### [PROBLEM REQUIREMENTS]
Transcribe the listing below only from the line with "LDA | - | 22.4 | - |" up to and including the line with "17.90 Å³/atom (diffraction) |".

### [DATA]
Calculated properties

GdV (P4/nmm, no. 129)
functional: DFT-r2SCAN
volume per atom: 23.7 Å3/atom

CuMg9O10 (C2/m, no. 12)
functional: r2SCAN+U
volume per atom: 9.3 Å3/atom

ZrSi2O6 (C2/c, no. 15)
functional: DFT-r2SCAN
net spin moment: 0.00 μB per atom

Ti3O5 (P-1)
functional: r2SCAN+U
remark: the magnetic order is undecided
max. atomic moment: 0.66 μB
saturation magnetization: 0.13 T
energy advantage of parallel spin alignment over the best alternative arrangement: -9.3 meV per magnetic atom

We ran DFT (r2SCAN) on hydrogen at an interstitial site in cubic scandium sesquioxide (space group Ia-3, #206) (charge -1) (remark: such values missed their lab check, which had only other elements) and found that its initial-state Sc 2p binding-energy shift from the perfect crystal (mean over 3 atoms 2.1 Å from the defect's centre) is -0.19 eV, its initial-state Sc 2p binding-energy shift from the perfect crystal (one atom 2.3 Å from the defect's centre) is -0.08 eV, its initial-state Sc 2p binding-energy shift from the perfect crystal (mean over 2 atoms 3.7 Å from the defect's centre) is -0.25 eV and its initial-state Sc 2p binding-energy shift from the perfect crystal (mean over 3 atoms 4.1 Å from the defect's centre) is -0.36 eV.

Calculated properties

* LaAu2Zn4 [P42/mnm]: r²SCAN D(E$_F$) with spin-orbit interaction 0.29 per eV per atom
* C$_2$H$_6$N$_8$O$_3$Pb [P2$_1$/c, No. 14]: r²SCAN+rVV10 elastic stiffness C46 -2.4 GPa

Simulation summary

| Compound | Symmetry | Case | Theory | Remark | Volume [Å³ per atom] | expt. |
|---|---|---|---|---|---|---|
| ordered GaP0.5As0.5 | Pmn2_1 | - | PET-OMat-S (machine-learned potential) | - | 22.3 | - |
| ZrSnS4 | Imma | - | MACE-MPA-0 (machine-learned potential) | - | 24.3 | - |
| In3GaAl2P6 | P3m1 | - | LDA | - | 22.4 | - |
| SnPbCa2O6 | Pmm2 | - | MACE-MPA-0 (machine-learned potential) | - | 15.8 | - |
| Pt | - | +2.4% (111) biaxial strain | BLYP | - | 16.8 | unstrained Pt (Fm-3m): volume 15.09 Å³/atom (diffraction) |
| FeKSSe | Cc | +2.4% (001) biaxial strain | MACE-MPA-0 (machine-learned potential) | not the ground state | 26.2 | - |
| CuPt-ordered Ga2AsSb | R3m | - | GGA-PBE | - | 26.9 | - |
| ordered Si0.5Sn0.5 | Cm | - | GGA-PBEsol | - | 26.7 | - |
| PbBeSTe | R3m | uniaxial strain ∥ [11-20]: -1.2% | rev-vdW-DF2 | - | 23.2 | - |
| CaGaGeH | P3m1 | -1% biaxial strain in the (0001) plane | GGA-PBE | - | 17.7 | unstrained CaGaGeH (P3m1): volume 17.90 Å³/atom (diffraction) |
| L12 Fe3Pt | Pm-3m | -2% uniaxial strain along [001] | PET-OMat-S (machine-learned potential) | - | 13.0 | unstrained Fe3Pt (Pm-3m): volume 12.97 Å³/atom (diffraction) |
| Bi3Sb | Cm | - | optB88-vdW | - | 37.1 | - |
| PdCuSn8 | C222 | - | PET-MAD-S 1.6 (machine-learned potential) | - | 24.1 | - |
| GeO2 | I-4m2 | - | PBE+D3(BJ) | - | 17.0 | GeO2 (P42/mnm): volume 9.20 Å³/atom (diffraction) |
| TiNbO4 | Cmmm | - | r²SCAN | - | 11.1 | - |
| thortveitite-type V2Zn2O7 | - | - | CHGNet 0.3.0 (machine-learned potential) | doubtful: it relaxed to a cell whose proportions differ from the given one's by over 8% | 12.7 | volume 12.71 Å³/atom (diffraction) |
| AlNiY2O6 | R-3 | +2% (0001) biaxial strain | SevenNet-0 (machine-learned potential) | - | 11.1 | - |
| CoPt | C2/m | - | GGA-PBE | - | 13.5 | CoPt (P4/mmm): volume 13.34 Å³/atom (diffraction) |
| PtW3 | Pm-3m | - | GGA-PBEsol | - | 15.4 | - |
| ReNbS4 | P-6m2 | at 6 GPa | optB88-vdW | - | 17.3 | - |
| HfSi2 | Fm-3m | - | AM05 | - | 19.6 | HfSi2 (Cmcm): volume 16.23 Å³/atom (diffraction) |
| NbTiCN | P4/mmm | - | MACE-MPA-0 (machine-learned potential) | - | 10.4 | - |
| ordered GaP0.8As0.2 | I-4m2 | - | AM05 | - | 21.0 | - |
| Sc2S3 | C2/m | uniaxial strain ∥ [010]: -0.5% | GGA-PBE | - | 21.3 | - |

DFT results

Calculations on Ag3Ca3As2P in P-62c with AM05 yield a theoretical E_gap of 0.00 eV.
Task: estimate the DFT-HSE06 result for O8 W1 Zr3 (No. 1) (remark: doubtful: it includes the strain energy of another functional's geometry).
Answer: formation energy -3.02 eV/atom

Task: estimate the PBEsol+SOC result for ordered Cs₀.₅Li₀.₅AgBr₂ (No. 23) (remark: doubtful: it includes the strain energy of another functional's geometry).
Answer: formation energy -1.07 eV/atom

Q: What does DFT-HSE06 give for Ga2 Pd1 S4 (No. 12) (remark: doubtful: it includes the strain energy of another functional's geometry)?
A: The formation energy is -0.53 eV/atom.

Task: estimate the rev-vdW-DF2 result for Se4 Sn3 Te2 (No. 164).
Answer: formation energy -0.24 eV/atom

Q: What does r2SCAN+D3(BJ)-ATM give for Ta2 Ti1 W3 (No. 65)?
A: The formation energy is -0.03 eV/atom.

Q: What does MACE-MPA-0 (machine-learned potential) give for Ag2 La1 Se4 Y1 (No. 10)?
A: The formation energy is -1.22 eV/atom.

Q: What does PET-OMAD-S (machine-learned potential) give for Cd1 In4 S1 Sb4 (No. 160)?
A: The formation energy is -0.15 eV/atom.

Task: estimate the MACE-MPA-0 (machine-learned potential) result for Hf1 Ir1 Mo1 Zr1 (No. 99).
Answer: formation energy -0.52 eV/atom

Q: What does DFT-PBEsol give for Au1 Mg1 Pd1 (No. 107)?
A: The formation energy is -0.50 eV/atom.

Task: estimate the PET-MAD-S 1.6+D3(BJ) (machine-learned potential) result for Cs2 I6 K1 La1 (No. 225).
Answer: formation energy -1.97 eV/atom

Task: estimate the DFT-r2SCAN result for Ga1 In1 N6 Sc4 (No. 8).
Answer: formation energy -1.40 eV/atom

Task: estimate the mBEEF result for ordered MgS₀.₅Te₀.₅ (No. 160).
Answer: formation energy -1.26 eV/atom

Task: estimate the optB88-vdW result for Cu1 In3 Mg3 Ni2 (No. 189).
Answer: formation energy -0.12 eV/atom

Task: estimate the vdW-DF-cx result for Al1 O3 Sc1 (No. 26) (remark: doubtful: it includes the strain energy of another functional's geometry).
Answer: formation energy -3.49 eV/atom

Task: estimate the DFT-PBEsol result for ordered AlP₀.₅As₀.₂₅Sb₀.₂₅ (No. 115).
Answer: formation energy -0.39 eV/atom

Task: estimate the rVV10 result for Ag1 Cu1 S4 W1 (No. 23).
Answer: formation energy -0.47 eV/atom

Task: estimate the SCAN result for ordered Mg₀.₅Zn₀.₅S₀.₂₅Te₀.₇₅ (No. 25) (remark: doubtful: it includes the strain energy of another functional's geometry).
Answer: formation energy -0.82 eV/atom

Task: estimate the DFT-HSE06 result for Si1 Ti1 V1 (No. 139).
Answer: formation energy -0.43 eV/atom

Q: What does PET-OMAD-S (machine-learned potential) give for Al1 Cu1 Hf2 (No. 38)?
A: The formation energy is -0.26 eV/atom.

Task: estimate the DFT-r2SCAN result for ordered Mg₀.₂Cd₀.₄Zn₀.₄O (No. 160).
Answer: formation energy -1.64 eV/atom

Q: What does MACE-MPA-0 (machine-learned potential) give for In2 N4 Sc1 Y1 (No. 99)?
A: The formation energy is -0.74 eV/atom.

Q: What does DFT-r2SCAN give for RaBe2AsP (Cmcm)?
A: The formation energy is -0.75 eV/atom.

Q: What does DFT-r2SCAN give for ordered Cd₀.₄Zn₀.₆S₀.₆Te₀.₄ (No. 160)?
A: The formation energy is -0.69 eV/atom.

Task: estimate the mBEEF result for Mg1 Pb2 S1 Se2 (No. 44).
Answer: formation energy -0.77 eV/atom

## GdPtSbO6 (P312)
r²SCAN results
slope of Eg versus pressure: 10.8 meV/GPa
theoretical dE_g/d ln V: -1.67 eV
theoretical direct-gap volume deformation potential aV: -2.15 eV
fractional change in magnetic moment per fractional change in volume: 0.02
modulus of hydrostatic compression: 155 GPa

## Al₇Rh (Fm-3m)
r²SCAN results
perceptual lightness L*: 87
color coordinate a*: 1
CIELAB b* (+ yellow, − blue): -2
chroma C*: 2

### [SOLUTION FOR THIS EXERCISE]
| In3GaAl2P6 | P3m1 | - | LDA | - | 22.4 | - |
| SnPbCa2O6 | Pmm2 | - | MACE-MPA-0 (machine-learned potential) | - | 15.8 | - |
| Pt | - | +2.4% (111) biaxial strain | BLYP | - | 16.8 | unstrained Pt (Fm-3m): volume 15.09 Å³/atom (diffraction) |
| FeKSSe | Cc | +2.4% (001) biaxial strain | MACE-MPA-0 (machine-learned potential) | not the ground state | 26.2 | - |
| CuPt-ordered Ga2AsSb | R3m | - | GGA-PBE | - | 26.9 | - |
| ordered Si0.5Sn0.5 | Cm | - | GGA-PBEsol | - | 26.7 | - |
| PbBeSTe | R3m | uniaxial strain ∥ [11-20]: -1.2% | rev-vdW-DF2 | - | 23.2 | - |
| CaGaGeH | P3m1 | -1% biaxial strain in the (0001) plane | GGA-PBE | - | 17.7 | unstrained CaGaGeH (P3m1): volume 17.90 Å³/atom (diffraction) |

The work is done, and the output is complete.